_What to produce:_ Each line of the data below should be repeated exactly.

_Provided material:_

= Beginning of Section =

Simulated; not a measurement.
{"formula": "MgTe", "space_group": "P6_3mc", "property": "spin–orbit splittings at the band edges", "method": {"name": "r²SCAN with spin–orbit coupling", "program": "dft", "known_error": "In our tests on 11 semiconductors with no atom heavier than tellurium, r²SCAN's split-off energies were typically 5% under the measured ones (in Carrier and Wei, arXiv:cond-mat/0403409), while its gaps are usually too narrow, and its spin splittings have had only one test against measurement (Sakano et al., arXiv:1205.3005)."}, "notes": ["The bands, and so the gap, were made self-consistent with spin–orbit coupling, with no atom moved.", "The remaining notes are on the crystal's structure and ground state.", "The gap in r²SCAN+rVV10 is typically 20 to 30% too narrow, by our tests.", "With spin–orbit coupling a gap in r²SCAN+rVV10 is usually too narrow, so it needn't be nearer the real one than the gap without."], "structure": {"cell": {"a": 4.559, "c": 7.426}, "sites": [["Mg", "2b", "1/3", "2/3", 0], ["Te", "2b", "1/3", "2/3", 0.3762]], "relaxed_in": "r²SCAN+rVV10", "starting_structure": "a measured one from the Crystallography Open Database"}, "values": {"r²SCAN_gap_without_the_coupling_eV": 3.22, "r²SCAN_gap_with_the_coupling_eV": 2.96, "valence_top_at": "Γ", "conduction_bottom_at": "Γ", "valence_spin_splitting_meV": 1, "conduction_spin_splitting_meV": 0, "conduction_spin_splitting_coefficient_α_eV_Å": "under 0.05"}, "measured": ["Measured: band gap 3.49 eV (β, wurtzite, direct)."], "ground_state": {"method": "r²SCAN+rVV10", "program": "dft", "energy_above_hull_meV_per_atom": 0, "magnetic_order": "none"}, "notes_on_the_results": {"notes": ["Without the coupling, the valence edge at Γ has three levels within 2.3 meV. With it, the second pair of levels there lies under 1 meV lower than the first, and the third 518 meV lower. The closest fit to one threefold level has a split-off energy of 518 meV. That doesn't count as a value, since without the coupling another level lies 491 meV lower, and the coupling here may be strong enough to mingle the two.", "Without the coupling, the conduction edge isn't a threefold level that lies clear of the other bands, so it gets no split-off energy.", "Spins at the valence edge: the band's two branches lie within 1 meV of each other. At Γ the level is fourfold, or nearly, so no one Rashba coefficient describes it. In the directions that were tried, a step of 0.004 Å⁻¹ parts the two levels nearest the gap as an α of up to 0.07 eV Å would, which doesn't count.", "Spins at the conduction edge: the band's two branches lie within 1 meV of each other. Near Γ they have no splitting that is linear in k, or one with a coefficient under 0.05 eV Å."]}, "run_times": {"this_property": ["r²SCAN single point, 2 runs (4 atoms): 2 s (75 k-points) and 3 s (320 k-points) on 4 vCPUs (AMD EPYC).", "r²SCAN single point with band energies, 2 runs (4 atoms, 75 k-points): 2 s (bands at 3 k-points) and 5 s (bands at 60 k-points) on 4 vCPUs (AMD EPYC).", "r²SCAN+SOC single point with band energies (4 atoms, 75 k-points, with a search for the band edges): 12 s on 16 vCPUs (AMD EPYC).", "Together these used 4.0 vCPU-minutes."]}}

["Al", 0.538, 0.7816, 0.5828], ["O", 0.8422, 0.2691, 0.7956], ["O", 0.0096, 0.4114, 0.5795], ["Al", 0.7847, 0.8625, 0.5313], ["Al", 0.4055, 0.9541, 0.511], ["Al", 0.2389, 0.4747, 0.6845], ["O", 0.361, 0.342, 0.8696], ["O", 0.0938, 0.9667, 0.5921], ["O", 0.6285, 0.4192, 0.8551]]}, "definitions": "The barrier for holes is the channel's valence edge less the insulator's, and that for electrons is the insulator's conduction edge less the channel's. By our own rule, the glass's valence edge passes over one filled level for every 20 anions, which in oxides usually puts it 0.2 to 0.7 eV under the highest, and with nitrogen can put it further. Its conduction edge passes over up to as many empty levels that are spread over fewer than ten atoms.", "notes_on_the_results": {"why_null": "On silicon, melts by this potential put the conduction edges of Al₂O₃, AlN and ZrO₂ 0.9 to 1.7 eV below those from internal photoemission. Si₃Ge wasn't compared, but its faces are mostly silicon, so its barriers are left null too where the cations are mostly Al or mostly Zr."}, "run_times": ["r²SCAN and HSE06 on the channel's crystal in our DFT code (8 atoms): 120 s on 16 vCPUs (Intel Xeon).", "melt, quench and vibrations of the glass with PET-MAD, 6 runs (124 atoms): 1,336 to 3,092 s each on 4 vCPUs (AMD EPYC, Intel Xeon).", "r²SCAN relaxation of the glass in our DFT code, 6 runs (124 atoms): 96 to 401 s each on 16 vCPUs (AMD EPYC, Intel Xeon).", "levels of the glass in our DFT code, once with HSE06 and twice with dielectric-dependent PBE0, 6 runs (124 atoms): 102 to 258 s each on 16 vCPUs (AMD EPYC, Intel Xeon).", "melt and quench of the insulator on the channel with PET-MAD, 10 runs (244 atoms): 1,155 to 2,596 s each on 16 vCPUs (AMD EPYC).", "r²SCAN relaxation of the stack in our DFT code, 10 runs (244 atoms): 117 to 360 s each on 16 vCPUs (AMD EPYC, Intel Xeon)."]}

= End of Section =

_Problem solution:_
Simulated; not a measurement.
{"formula": "MgTe", "space_group": "P6_3mc", "property": "spin–orbit splittings at the band edges", "method": {"name": "r²SCAN with spin–orbit coupling", "program": "dft", "known_error": "In our tests on 11 semiconductors with no atom heavier than tellurium, r²SCAN's split-off energies were typically 5% under the measured ones (in Carrier and Wei, arXiv:cond-mat/0403409), while its gaps are usually too narrow, and its spin splittings have had only one test against measurement (Sakano et al., arXiv:1205.3005)."}, "notes": ["The bands, and so the gap, were made self-consistent with spin–orbit coupling, with no atom moved.", "The remaining notes are on the crystal's structure and ground state.", "The gap in r²SCAN+rVV10 is typically 20 to 30% too narrow, by our tests.", "With spin–orbit coupling a gap in r²SCAN+rVV10 is usually too narrow, so it needn't be nearer the real one than the gap without."], "structure": {"cell": {"a": 4.559, "c": 7.426}, "sites": [["Mg", "2b", "1/3", "2/3", 0], ["Te", "2b", "1/3", "2/3", 0.3762]], "relaxed_in": "r²SCAN+rVV10", "starting_structure": "a measured one from the Crystallography Open Database"}, "values": {"r²SCAN_gap_without_the_coupling_eV": 3.22, "r²SCAN_gap_with_the_coupling_eV": 2.96, "valence_top_at": "Γ", "conduction_bottom_at": "Γ", "valence_spin_splitting_meV": 1, "conduction_spin_splitting_meV": 0, "conduction_spin_splitting_coefficient_α_eV_Å": "under 0.05"}, "measured": ["Measured: band gap 3.49 eV (β, wurtzite, direct)."], "ground_state": {"method": "r²SCAN+rVV10", "program": "dft", "energy_above_hull_meV_per_atom": 0, "magnetic_order": "none"}, "notes_on_the_results": {"notes": ["Without the coupling, the valence edge at Γ has three levels within 2.3 meV. With it, the second pair of levels there lies under 1 meV lower than the first, and the third 518 meV lower. The closest fit to one threefold level has a split-off energy of 518 meV. That doesn't count as a value, since without the coupling another level lies 491 meV lower, and the coupling here may be strong enough to mingle the two.", "Without the coupling, the conduction edge isn't a threefold level that lies clear of the other bands, so it gets no split-off energy.", "Spins at the valence edge: the band's two branches lie within 1 meV of each other. At Γ the level is fourfold, or nearly, so no one Rashba coefficient describes it. In the directions that were tried, a step of 0.004 Å⁻¹ parts the two levels nearest the gap as an α of up to 0.07 eV Å would, which doesn't count.", "Spins at the conduction edge: the band's two branches lie within 1 meV of each other. Near Γ they have no splitting that is linear in k, or one with a coefficient under 0.05 eV Å."]}, "run_times": {"this_property": ["r²SCAN single point, 2 runs (4 atoms): 2 s (75 k-points) and 3 s (320 k-points) on 4 vCPUs (AMD EPYC).", "r²SCAN single point with band energies, 2 runs (4 atoms, 75 k-points): 2 s (bands at 3 k-points) and 5 s (bands at 60 k-points) on 4 vCPUs (AMD EPYC).", "r²SCAN+SOC single point with band energies (4 atoms, 75 k-points, with a search for the band edges): 12 s on 16 vCPUs (AMD EPYC).", "Together these used 4.0 vCPU-minutes."]}}

["Al", 0.538, 0.7816, 0.5828], ["O", 0.8422, 0.2691, 0.7956], ["O", 0.0096, 0.4114, 0.5795], ["Al", 0.7847, 0.8625, 0.5313], ["Al", 0.4055, 0.9541, 0.511], ["Al", 0.2389, 0.4747, 0.6845], ["O", 0.361, 0.342, 0.8696], ["O", 0.0938, 0.9667, 0.5921], ["O", 0.6285, 0.4192, 0.8551]]}, "definitions": "The barrier for holes is the channel's valence edge less the insulator's, and that for electrons is the insulator's conduction edge less the channel's. By our own rule, the glass's valence edge passes over one filled level for every 20 anions, which in oxides usually puts it 0.2 to 0.7 eV under the highest, and with nitrogen can put it further. Its conduction edge passes over up to as many empty levels that are spread over fewer than ten atoms.", "notes_on_the_results": {"why_null": "On silicon, melts by this potential put the conduction edges of Al₂O₃, AlN and ZrO₂ 0.9 to 1.7 eV below those from internal photoemission. Si₃Ge wasn't compared, but its faces are mostly silicon, so its barriers are left null too where the cations are mostly Al or mostly Zr."}, "run_times": ["r²SCAN and HSE06 on the channel's crystal in our DFT code (8 atoms): 120 s on 16 vCPUs (Intel Xeon).", "melt, quench and vibrations of the glass with PET-MAD, 6 runs (124 atoms): 1,336 to 3,092 s each on 4 vCPUs (AMD EPYC, Intel Xeon).", "r²SCAN relaxation of the glass in our DFT code, 6 runs (124 atoms): 96 to 401 s each on 16 vCPUs (AMD EPYC, Intel Xeon).", "levels of the glass in our DFT code, once with HSE06 and twice with dielectric-dependent PBE0, 6 runs (124 atoms): 102 to 258 s each on 16 vCPUs (AMD EPYC, Intel Xeon).", "melt and quench of the insulator on the channel with PET-MAD, 10 runs (244 atoms): 1,155 to 2,596 s each on 16 vCPUs (AMD EPYC).", "r²SCAN relaxation of the stack in our DFT code, 10 runs (244 atoms): 117 to 360 s each on 16 vCPUs (AMD EPYC, Intel Xeon)."]}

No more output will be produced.